The amount of detail used to describe Famine tells the reader that the representation of Famine is a serious and concrete image that remains within the mind for the entirety of the story. Finally, the magnitude of Erysichthon's hunger is rendered by the immense exaggeration of which he can exhibit his eating habits. After Famine has confined Erysichthon with hunger, the extent of his desire is inconceivable by human standards. "…with loaded tables before him, he complains still of hunger, in the midst of feasts, seeks other feasts. What would be enough for whole cities, enough for a whole nation, is not enough for one." (Ovid 463). As depicted, his punishment is undeniably severe and serious and the reader can easily see the misfortune that has fallen upon Erysichthon.
There is an underlying satirical message in this story that points out the weakness in human obsession and greed. Erysichthon is depicted as a figure of human weakness and sin. His pride and greed drive him to madness and consumes him, eventually leading to his downfall. The strength of his defiance against the gods blinded him and caused him to resort to cutting down the sacred oak of the goddess Ceres. Thus as a result, he was punished by a being greater than him, and he suffered her wrath. This is a man that is so wrapped up in his pride that he demands to get what he wants, and will go to any end to meet that requirement. His punishment curses him to leave his desires unsatisfied, where hunger consumes him, never to relieve him of the gluttony that has driven him to the edges of insanity. As his obsession is described as, "All the food in him is but the cause of food, ever does he become empty by eating", which shows that the source of his hunger, is the food itself, and the only way to satisfy this, is by consuming and eating more food, thus leading to an endless cycle. This message adds to the ongoing serious tone of the story as the reader knows of the undeniable fate that awaits him. The humour behind this is simply based on the irony of Erysichthon's punishment, a twisted fate for a man whose sin blinds him from reason. His stubborn behaviour drives him to make stubborn decisions and so, in the end, he gets what he deserves.

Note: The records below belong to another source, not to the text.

Throughout this document, values are a machine-learned model's estimates of what the named functional would produce, not calculations or measurements. Some random noise has been added.

If ML-predicted r2SCAN+rVV10 is used for the Ag(001)/FeB-type HfSi(111) boundary decorated with 4.1 atoms/nm² of fluorine (remark: this method has passed no lab check, and failed one on pairs that react), the resulting relaxed separation work (lower of the values for leaving the impurity on the film or on the substrate) is 1.2 J m⁻².
We consider the Ce(111)/delafossite-type PtCoO$_2$(11$\bar{2}$0) boundary decorated with zirconium impurities at 9.2e14 cm⁻² (remark: not checked against measurements), for which the ML-predicted r2SCAN meta-GGA interfacial work of separation is 1.77 J m⁻².
ML-predicted r2SCAN+rVV10 puts the relaxed separation work for an overlayer of Sr(111) on ζ-Fe2N-type V$_2$C(111) with magnesium at 5.2 atoms per nm² at the buried interface (remark: this method has passed no lab check, and failed one on pairs that react) at 1.52 J m⁻².
The entry for the Pt(001)/rock salt-type LiCl(001) interface after the addition of 5.8 atoms/nm² of carbon (remark: not checked against measurements) records the ML-predicted r2SCAN meta-GGA separation energy per unit area (after relaxation, impurity kept on the side that minimizes the energy) as about 0.2 J m⁻².
Question: For the Zn(0001)-on-scheelite-type SrMoO$_4$(001) interface carrying magnesium impurities at 5.7e14 cm⁻² (remark: this method failed a lab check: a work of adhesion's change between two substrates), what is the relaxed work of separation (cost per unit area of detaching the film, with the impurity on the more favourable face) in ML-predicted r2SCAN+rVV10? Answer: 0.9 J m⁻².
Going by ML-predicted r2SCAN+rVV10, the work of separation (relaxed, with the impurity staying on whichever surface gives the lower energy) for Sb(0001)/HfO$_2$($\bar{1}$11) (baddeleyite type) with 13.7 atoms of aluminum per square nanometre between film and substrate (remark: this method failed a lab check: a work of adhesion's change between two substrates) should be 1.0 J m⁻².
If you need the relaxed film-substrate work of separation for the TiN(001)/rock salt-type HfC(001) stack with a sheet density of 1.2e15 hydrogen atoms per cm² between the layers (remark: this method has passed no lab check, and failed one on pairs that react), ML-predicted r2SCAN+rVV10 gives 1.0 J m⁻².
The table lists the ML-predicted r2SCAN+rVV10 relaxed film-substrate work of separation for an overlayer of NiAl(110) on Y-terminated aluminium diboride-type YB$_2$(11$\bar{2}$1) with titanium at 0.71 monolayer coverage at the buried interface (remark: this method has passed no lab check, and failed one on pairs that react) as about 3.0 J m⁻².
For a film of V(110) on rock salt-type HfC(110) with 7.7 fluorine atoms per square nanometre at the interface (remark: this method has passed no lab check, and failed one on pairs that react), ML-predicted r2SCAN+rVV10 gives the relaxed work of adhesion as 2.1 J m⁻².
The ML-predicted r2SCAN+rVV10 data give the relaxed separation work for a layer of CuAu(101) on a substrate of rock salt-type NaF(001) with 11.2 atoms of magnesium per square nanometre sandwiched between them (remark: this method failed a lab check: a work of adhesion's change between two substrates) as about 0.51 J m⁻².
Note that the ML-predicted r2SCAN meta-GGA relaxed adhesion energy (work per area to split the interface, minimized over which surface keeps the impurity) for an interface holding 9.4 atoms of oxygen per square nanometre between Ni(001) and delafossite-type PdCoO$_2$(01$\bar{1}$2) (remark: not checked against measurements) is about 1.5 J m⁻².
ML-predicted r2SCAN meta-GGA | an interface holding a sheet density of 3.6e14 boron atoms per cm² between Os(0001) and caesium chloride-type RuSi(110) (remark: not checked against measurements) | work of adhesion (energy per area to part the interface into relaxed surfaces, leaving the impurity where the energy is lower) | 3.45 J m⁻²
For the Au(111)/C40-type NbSi$_2$(11$\bar{2}$1) interface with a sheet density of 2.6e14 sulfur atoms per cm² (remark: not checked against measurements), ML-predicted r2SCAN meta-GGA gives the work of adhesion (energy per area to part the interface into relaxed surfaces, leaving the impurity where the energy is lower) as 1.2 J m⁻².

Estimated by a model fitted to DFT

1. alpha-quartz SiO2 in P3221, Na on Si's site next to interstitial K: ML-estimated HSE06 (remark: shallow levels aren't counted) (+1/0) CTL below the CBM 6.73 eV
2. rhombohedral LaAlO3 in R-3c, Sc on Al's site next to Si on O's site: surrogate HSE06 pairing energy (($\mathrm{Sc_{Al}}$–$\mathrm{Si_{O}}$)$^{+6}$ formed from $\mathrm{Sc_{Al}}^{0}$ + $\mathrm{Si_{O}}^{+6}$, positive = bound) 0.37 eV
3. bixbyite In2O3 in Ia-3, Be on In's site next to Be on In's site: ML-estimated HSE06 pairing energy (neutral defects, positive = bound) 0.96 eV
4. zincblende boron arsenide, H diffusing interstitially, q = -1: ML-r2SCAN migration barrier 1.26 eV
5. beta-silicon nitride, Y-Sr pair (YSi–SrSi): ML-predicted HSE06 pairing energy (neutral defects, positive = bound) 1.23 eV
6. monoclinic zirconia in P2$_{1}$/c, Si-N pair (SiO–NO): surrogate HSE06 pairing energy (Fermi energy at the conduction band edge, positive = bound) -0.28 eV
7. cubic yttrium oxide in Ia-3, C-Ge pair ($\mathrm{C_{i}}$–$\mathrm{Ge_{Y}}$): ML-HSE06 (remark: shallow levels aren't counted) (−1/−3) CTL above the VBM 4.4 eV
8. HfSiO$_{4}$ (hafnium silicate) in I4$_{1}$/amd, vacancy-Al pair (VSi–AlSi): ML-estimated HSE06 pairing energy (($\mathrm{Al_{Si}}$–$\mathrm{Vac_{Si}}$)$^{-5}$ formed from $\mathrm{Al_{Si}}^{-1}$ + $\mathrm{Vac_{Si}}^{-4}$, positive = bound) -1.19 eV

Surrogate-model predictions

At the surrogate HSE06 level, the nearest-neighbour configuration of Mo at a site normally held by Ga and In on the Ga sublattice in β-Ga2O3 (C2/m) shows a binding energy (Fermi level at mid-gap) of -0.01 eV. At the estimated HSE06 level, one Fe atom in an interstitial position directly beside a single Zr atom replacing B in bulk hexagonal BN shows an equilibrium binding energy at the conduction band's bottom of 1.82 eV. According to ML-HSE06, C on the Si sublattice next to Ag substituting for Si in 4H-SiC (remark: shallow levels aren't counted) has a E(-1/-2) − E_VBM of 1.73 eV. According to ML-predicted HSE06, Al substituting for Ge next to an extra Cu atom between lattice sites in germanium has an equilibrium binding energy at the conduction band's bottom of 0.42 eV. According to estimated HSE06, the nearest-neighbour pair of the S-on-N substitution and a vacancy on the N sublattice in wurtzite GaN (P63mc) (remark: shallow levels aren't counted) has a distance of the +1/0 level below the conduction band of 0.63 eV. According to ML-predicted HSE06, a complex of the Al vacancy and a vacancy on the Al site in wurtzite AlN (P63mc) (remark: shallow levels aren't counted) has a -2/-3 level relative to the VBM of 3.07 eV. According to estimated HSE06, an extra F atom between lattice sites next to Si on the Ga sublattice in zinc-blende GaAs has a binding energy with the Fermi level at mid-gap of 0.49 eV. At the surrogate HSE06 level, the nearest-neighbour pair of one Fe atom in place of a host Si atom and interstitial Be in hafnon (HfSiO4) (remark: shallow levels aren't counted) shows a +1/0 ionization level above the VBM of 3.1 eV. According to surrogate HSE06, a single Cd atom replacing Hf immediately neighbouring F substituting for O in polar orthorhombic HfO2 has a pair binding energy (Cd_Hf(0) + F_O(+1) → Cd_Hf–F_O(+1)) of 0.5 eV. According to estimated r2SCAN, migration of interstitial N in YOF (R-3m) (rhombohedral, charge -1) has a migration barrier of 1.39 eV. At the surrogate HSE06 level, As in interstitial configuration, q = -1 in Cu2O (Pn-3m) (cuprite) shows a migration barrier of 0.68 eV. According to surrogate r2SCAN, the interstitial Ta atom in the +2 charge state in SnO2 (P42/mnm) (rutile) has a migration enthalpy of 1.46 eV. According to estimated HSE06, a nearest-neighbor pair of Ta replacing an In atom and N replacing an O atom in crystalline InGaZnO4, with Ga and Zn ordered in rows has a binding energy with the Fermi level at mid-gap of 0.47 eV. According to estimated HSE06, substitutional C on the O site adjacent to one Li atom in place of a host Al atom in α-Al2O3 (R-3c) has a binding energy (positive if they attract) (C_O(+6) + Li_Al(-1) → C_O–Li_Al(+5)) of 4.95 eV. According to ML-HSE06, the nearest-neighbour pair of the Sb-on-B substitution and the F_i defect in zinc-blende BAs (remark: shallow levels aren't counted) has a transition level above valence band (+1/0) of 1.55 eV. At the ML-predicted HSE06 level, a complex of F replacing a Se atom and a vacancy on the Se site in 2H-WSe2 shows a neutral-state association energy of 0.5 eV. At the surrogate HSE06 level, a hafnium atom occupying a zinc site paired with substitutional silicon on the zinc sublattice in wurtzite ZnO shows a neutral-state association energy of -1.28 eV. According to ML-HSE06, vacancy-mediated Zr_Zn (V_Zn partner), q = 0 in ZnTe (zinc-blende) has a rate-limiting migration barrier of 1.52 eV. At the ML-estimated HSE06 level, Ca on Si's site next to N on O's site in α-quartz SiO2 (remark: shallow levels aren't counted) shows a +1/0 level relative to the VBM of 2.38 eV. According to ML-estimated HSE06, S occupying one O site immediately neighbouring Ti at a site normally held by Hf in Hf0.5Zr0.5O2 in hafnia's polar orthorhombic form, with Hf and Zr in alternate (001) planes (remark: shallow levels aren't counted) has a location of ε(0/-1) above the valence band edge of 3.86 eV. According to ML-estimated HSE06, Mg on Zr's site next to Si on O's site in baddeleyite (ZrO2) (remark: shallow levels aren't counted) has a E(+2/0) − E_VBM of 3.44 eV. At the surrogate r2SCAN level, B on interstitial sites, q = +1 in garnet Y3Al5O12 shows a hopping barrier for long-range diffusion of 1.25 eV. According to ML-predicted HSE06, a nearest-neighbor pair of a V_Si vacancy and magnesium substituting for silicon in sinoite (Si2N2O) has a binding energy (positive if they attract) (Fermi level at the conduction band's bottom) of -2.7 eV. According to estimated HSE06, Ca migration by the vacancy mechanism in TiO2 (P42/mnm) (rutile, on Ti's site, paired with a vacancy of Ti, charge -6) has a kinetic barrier to long-range diffusion of 1.83 eV.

Although the serious tone of the story greatly overshadows any glimpse of humour presented, the subtlety of the humour is a light balance to the overall mood. For the most part, the tone is dark and due to the nature of the plot, the reader is constantly feeling emotions of anger, or pity towards the characters. The cruel fate of Erysichthon is justified because of the actions presented in the early stages of plot development, and so, feelings towards his fate, are dull and understandable. However in his downfall, his fate is intertwined with the fate of his young daughter, and so again, pity overcomes the reader as his daughter doesn't deserve to be so heavily affected by the wrath of the gods. In closure, the story's tone and mood were set in the very beginning of the poem, and were held constant under these variable examples. The seriousness and depression were a result of the plot structure, descriptive details, and finally, the underlying moral.